Me: “You already asked him that.”
Bea: “Oh, well do you do this full time?”
Dominique: ::laughing:: “Yes. I do.”
::chatter continues as Dominique gives us what is likely his usual Uber driver spiel::
Me: “… but the important question is… do you do this full time?”
::everyone laughs, including Bea::
Bea: “You guys are all assholes! When we get back to my place, none of you are invited inside! Except for you Domnique.”
– INFO: Bea is a proud Christian virgin. –
Me: “Wow. Dominique’s getting a big tip tonight.”
Bea: “That’s not what I meant!”
Domnique: ::laughing:: “You guys are definitely my funniest group tonight.”
::SUV pulls up to Bea’s house and we all get out::
Me: “Wait! Bea, is Dominique not coming?”

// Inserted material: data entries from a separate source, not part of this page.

N 6.001 5.263 43.191
N 4.735 7.848 43.15
O -3.224 5.401 43.306
N -1.29 7.813 43.314
O 1.499 2.618 43.445
O -6.12 5.336 43.428
O -0.095 5.29 43.402
O -9.106 5.393 43.392
O -4.459 7.921 43.405
O 2.93 5.246 43.491
Si -1.519 2.644 44.903
Si 6.129 5.307 44.948
Si 1.589 7.992 44.901
Si 4.646 7.952 44.877
Si -3.078 5.307 44.995

A periodic stack with two interfaces, and hydrogen caps where the channel is cut (Al27C120H24N23O54Si120Zr18), relaxed in r2SCAN:
386
Lattice="9.2284 5.328 0 -9.2284 5.328 0 0 0 45.0175" pbc="T T T"
Si -3.095 5.317 0.007
Si 6.175 5.337 0.039
Si 4.614 7.976 -0.003
Si 4.593 2.701 0.098
Si 1.553 2.661 0.369
C -0.031 7.1 0.537
C -1.498 9.765 0.538
C -3.054 1.79 0.636
C 0 1.775 0.64
C -7.686 4.449 0.611
C -4.63 4.421 0.635
C -1.495 4.463 0.561
C 1.568 4.45 0.581
C -6.157 7.067 0.635
C 3.048 7.106 0.56
C 4.638 4.46 0.697
C -3.106 7.105 0.658
Si -0.016 7.102 2.449
Si -3.073 1.784 2.508
Si -4.622 4.432 2.505
Si 4.624 4.449 2.542
Si -1.529 4.452 2.469
Si 1.537 4.452 2.531
Si -3.071 7.105 2.514
Si 3.07 7.108 2.478
Si -1.522 9.757 2.469
Si 1.538 9.761 2.492
Si -0.008 1.77 2.554
Si -6.149 7.086 2.555
C -1.538 0.888 3.142
C 1.538 0.888 3.142
C -6.152 3.552 3.142
C -3.076 3.552 3.142
C 0 3.552 3.142
C 3.076 3.552 3.142
C 6.152 3.552 3.142
C -4.614 6.216 3.142
C -1.538 6.216 3.142
C 1.538 6.216 3.142
C 4.614 6.216 3.142
C 0 8.88 3.142
Si -1.538 0.888 5.036
Si 1.538 0.888 5.036
Si -6.152 3.552 5.036
Si -3.076 3.552 5.036
Si 0 3.552 5.036
Si 3.076 3.552 5.036
Si 6.152 3.552 5.036
Si -4.614 6.216 5.036
Si -1.538 6.216 5.036
Si 1.538 6.216 5.036
Si 4.614 6.216 5.036
Si 0 8.88 5.036
C -3.076 1.776 5.666
C 0 1.776 5.666
C 3.076 1.776 5.666
C -7.69 4.44 5.666
C -4.614 4.44 5.666
C -1.538 4.44 5.666
C 1.538 4.44 5.666
C 4.614 4.44 5.666
C 7.69 4.44 5.666
C -3.076 7.104 5.666
C 0 7.104 5.666
C 3.076 7.104 5.666
Si -3.076 1.776 7.554
Si 0 1.776 7.554
Si 3.076 1.776 7.554
Si -7.69 4.44 7.554
Si -4.614 4.44 7.554
Si -1.538 4.44 7.554
Si 1.538 4.44 7.554
Si 4.614 4.44 7.554
Si 7.69 4.44 7.554
Si -3.076 7.104 7.554
Si 0 7.104 7.554
Si 3.076 7.104 7.554
C 0 0 8.178
C -4.614 2.664 8.178
C -1.538 2.664 8.178
C 1.538 2.664 8.178
C 4.614 2.664 8.178
C -6.152 5.328 8.178
C -3.076 5.328 8.178
C 0 5.328 8.178
C 3.076 5.328 8.178
C 6.152 5.328 8.178
C -1.538 7.992 8.178
C 1.538 7.992 8.178
Si 0 0 10.071
Si -4.614 2.664 10.071
Si -1.538 2.664 10.071
Si 1.538 2.664 10.071
Si 4.614 2.664 10.071
Si -6.152 5.328 10.071
Si -3.076 5.328 10.071
Si 0 5.328 10.071
Si 3.076 5.328 10.071
Si 6.152 5.328 10.071
Si -1.538 7.992 10.071
Si 1.538 7.992 10.071
C -3.076 1.776 10.702
C 0 1.776 10.702
C 3.076 1.776 10.702
C -7.69 4.44 10.702
C -4.614 4.44 10.702
C -1.538 4.44 10.702
C 1.538 4.44 10.702
C 4.614 4.44 10.702
C 7.69 4.44 10.702
C -3.076 7.104 10.702
C 0 7.104 10.702
C 3.076 7.104 10.702
H -3.076 1.776 11.772
H 0 1.776 11.772
H 3.076 1.776 11.772
H -7.69 4.44 11.772
H -4.614 4.44 11.772
H -1.538 4.44 11.772
H 1.538 4.44 11.772
H 4.614 4.44 11.772
H 7.69 4.44 11.772
H -3.076 7.104 11.772
H 0 7.104 11.772
H 3.076 7.104 11.772
H -3.076 1.776 15.632
H 0 1.776 15.632
H 3.076 1.776 15.632
H -7.69 4.44 15.632
H -4.614 4.44 15.632
H -1.538 4.44 15.632
H 1.538 4.44 15.632
H 4.614 4.44 15.632
H 7.69 4.44 15.632
H -3.076 7.104 15.632
H 0 7.104 15.632
H 3.076 7.104 15.632
C -3.076 1.776 16.702
C 0 1.776 16.702
C 3.076 1.776 16.702
C -7.69 4.44 16.702
C -4.614 4.44 16.702
C -1.538 4.44 16.702
C 1.538 4.44 16.702
C 4.614 4.44 16.702
C 7.69 4.44 16.702
C -3.076 7.104 16.702
C 0 7.104 16.702
C 3.076 7.104 16.702
Si 0 0 17.333
Si -4.614 2.664 17.333
Si -1.538 2.664 17.333
Si 1.538 2.664 17.333
Si 4.614 2.664 17.333
Si -6.152 5.328 17.333
Si -3.076 5.328 17.333
Si 0 5.328 17.333
Si 3.076 5.328 17.333
Si 6.152 5.328 17.333
Si -1.538 7.992 17.333
Si 1.538 7.992 17.333
C 0 0 19.227
C -4.614 2.664 19.227
C -1.538 2.664 19.227
C 1.538 2.664 19.227
C 4.614 2.664 19.227
C -6.152 5.328 19.227
C -3.076 5.328 19.227
C 0 5.328 19.227
C 3.076 5.328 19.227
C 6.152 5.328 19.227
C -1.538 7.992 19.227
C 1.538 7.992 19.227
Si -3.076 1.776 19.85
Si 0 1.776 19.85
Si 3.076 1.776 19.85
Si -7.69 4.44 19.85
Si -4.614 4.44 19.85
Si -1.538 4.44 19.85
Si 1.538 4.44 19.85
Si 4.614 4.44 19.85
Si 7.69 4.44 19.85
Si -3.076 7.104 19.85
Si 0 7.104 19.85
Si 3.076 7.104 19.85
C -3.076 1.776 21.738
C 0 1.776 21.738
C 3.076 1.776 21.738
C -7.69 4.44 21.738
C -4.614 4.44 21.738
C -1.538 4.44 21.738
C 1.538 4.44 21.738
C 4.614 4.44 21.738
C 7.69 4.44 21.738
C -3.076 7.104 21.738
C 0 7.104 21.738
C 3.076 7.104 21.738
Si -1.538 0.888 22.369
Si 1.538 0.888 22.369
Si -6.152 3.552 22.369
Si -3.076 3.552 22.369
Si 0 3.552 22.369
Si 3.076 3.552 22.369
Si 6.152 3.552 22.369
Si -4.614 6.216 22.369
Si -1.538 6.216 22.369
Si 1.538 6.216 22.369
Si 4.614 6.216 22.369
Si 0 8.88 22.369
C -1.538 0.888 24.262
C 1.538 0.888 24.262
C -6.152 3.552 24.262
C -3.076 3.552 24.262
C 0 3.552 24.262
C 3.076 3.552 24.262
C 6.152 3.552 24.262
C -4.614 6.216 24.262
C -1.538 6.216 24.262
C 1.538 6.216 24.262
C 4.614 6.216 24.262
C 0 8.88 24.262
Si -3.08 1.782 24.893
Si 0 1.774 24.908
Si 3.077 1.783 24.898
Si -4.614 4.431 24.884
Si -1.534 4.435 24.901
Si 1.536 4.441 24.906
Si 4.606 4.441 24.909
Si 7.686 4.441 24.89
Si -3.071 7.1 24.883
Si 0.004 7.096 24.899
Si 3.074 7.103 24.894
Si 1.539 9.763 24.882
C -3.086 1.787 26.782
C -0.003 1.763 26.844
C 3.075 1.79 26.793
C -4.624 4.42 26.75
C -1.531 4.423 26.791
C 1.522 4.438 26.791
C 4.595 4.446 26.818
C 7.674 4.447 26.805
C -3.053 7.088 26.771
C 0.012 7.097 26.8
C 3.064 7.101 26.782
C 1.536 9.759 26.764
Si -1.562 2.662 27.43
Si 1.546 2.678 27.424
Si -6.153 5.335 27.372
Si -3.083 5.287 27.373
Si 6.126 5.36 27.404
Si -4.591 7.973 27.429
Si -1.517 7.989 27.352
Si 1.553 7.988 27.402
Si 4.585 7.973 27.447
Si 0.013 10.624 27.392
Si -0.008 5.312 27.509
Si 3.025 5.346 27.455
O -6.082 5.297 28.976
O -1.642 2.597 29.114
O 1.481 2.735 29.094
N -3.134 5.287 29.104
O 6.02 5.519 29.063
N -4.374 7.968 29.129
O -1.442 7.996 29.069
O 1.522 8.01 29.09
O 0.05 10.463 29.065
N -0.035 5.211 29.213
N 2.906 5.396 29.192
N 4.531 7.969 29.191
Al -4.748 4.437 29.71
Al -2.922 7.059 29.732
Al 0.094 8.78 29.855
Al 1.477 4.368 30.09
Zr 4.597 4.357 30.142
Al 3.095 7.041 30.195
Al 6.102 7.082 30.229
Zr 0.092 1.629 30.42
Zr -1.544 4.617 30.499
O 7.578 6.231 31.139
O 0.126 3.534 31.175
O -2.921 3.275 31.286
O -5.404 4.416 31.338
O -2.442 6.408 31.31
O 2.821 4.266 31.467
N 4.711 6.428 31.467
O -0.086 8.947 31.545
O 2.067 7.174 31.696
O 1.216 0.837 31.761
N 5.683 3.733 31.859
Zr 7.568 4.57 32.397
Zr -6.338 5.655 32.606
Zr -4.365 2.991 32.77
Zr 4.034 5.021 32.929
Zr -3.426 7.227 32.994
O 3.639 2.115 33.171
O -4.063 5.208 33.32
Zr 1.654 7.633 33.574
O -1.601 7.673 33.597
O -6.572 4.058 33.731
N 3.452 6.748 34.113
N 7.388 5.283 34.217
N -3.25 2.91 34.46
O 4.882 3.844 34.527
Al -2.023 1.603 34.969
Al 3.636 2.355 34.976
O 0.619 6.452 35.04
Al -3.661 4.804 35.064
Al -1.121 6.934 35.122
O -7.109 6.434 35.218
O -4.222 6.682 35.403
O -0.613 2.504 35.634
Al 6.317 4.395 35.614
O 1.042 8.973 35.606
Al -6.839 4.742 35.752
N -2.041 5.475 35.791
N -5.103 4.039 36.042
Zr 4.359 7.24 35.987
O 2.734 3.261 36.15
O 6.024 6.138 36.177
Al 1.122 2.411 36.331
N -1.646 8.348 36.259
Al -1.061 4.094 36.459
Al 1.312 5.982 36.684
N 0.65 4.336 37.047
Al -0.024 8.812 37.004
O 5.183 3.647 37.202
Zr -3.099 7.165 37.191
N 3.076 5.993 37.287
Al 3.499 4.144 37.512
O -6.951 4.838 37.674
Al -5.277 4.388 37.831
O 0.586 7.282 37.812
O 0.856 1.792 38.023
O -1.617 3.786 38.102
O -4.379 5.783 38.317
O -4.784 2.804 38.507
O -0.158 9.815 38.462
O 7.035 6.306 38.699
Al -7.928 5.628 38.948
O 2.84 3.417 39.042
Zr 0.558 3.678 38.98
N -2.143 6.985 39.121
Zr -2.796 2.684 39.249
Al -0.342 6.879 39.33
Zr 2.746 6.902 39.414
Al 7.905 5.175 39.62
O 0.81 5.599 39.724
Al -3.547 5.982 39.839
O -6.761 6.134 40.259
O 2.184 8.58 40.328
O -0.816 2.915 40.428
Al 3.236 2.378 40.503
O -3.253 4.421 40.516
O 6.628 4.455 40.625
O 0.054 0.301 40.685
Al -2.321 8.071 40.737
N 3.239 5.679 40.884
O -0.49 7.753 40.889
N -4.114 7.33 40.993
O 5.837 7.152 41.07
O 1.86 3.172 41.623
Zr 5.094 5.513 41.811
Zr 0.06 2.034 41.985
Zr -7.542 4.412 41.961
Al 1.998 4.968 42.163
Zr -3.052 3.551 42.363
Al -0.163 7.18 42.577
Al -3.574 6.986 42.769
N 0.415 5.462 43.086
N -1.847 7.738 43.149
N 1.237 8.237 43.214
O 0.292 0.335 43.308
N -1.368 2.698 43.27
O -6.245 5.218 43.297
N -3.267 5.292 43.335
O 3.29 5.18 43.384
O 6.135 5.332 43.448
O 4.707 7.934 43.381
O 4.486 2.685 43.516
Si 0.066 5.345 44.801
Si -6.152 5.276 44.944
Si -9.174 5.35 44.94
Si -1.625 7.966 44.867
Si 1.483 8.028 44.908
Si -1.514 2.684 44.985
Si 3.149 5.321 45.008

After trolling my drunken sister, I briefly went inside to say my goodbyes, before heading home, completely exhausted. I walked into a dark house, stripped to throw all of my clothes into the wash, because they’d smell like smoke, tried not to fall asleep in the shower, and crawled into bed, beside my husband. He’d driven three hours from his hometown, having left at 9:30 and still beat me home. Though I’d only had a single shot all evening, I woke early with a pounding headache and asked Jake to bring me some ibuprofen and slept until after 11:00.

Jake: “Do you feel bad?”
Me: “No. I’m not hungover or anything. I didn’t even drink. I just had a really bad headache.”
Jake: “Oh, well did you at least have a good time?”
Me: “Ugh. No. It was horrible. The company was good, but no.”
Jake: “Why didn’t you just leave?”
Me: “Because we Ubered there and I didn’t have my car. I didn’t want to be that person.”

… but you know… the girl reading a Kindle, while sipping water in a bar? I’m totally okay with being that person. She spent the rest of the day being comfortably 32: reading, crocheting, watching Vampire Diaries, and absolutely not nursing a hangover.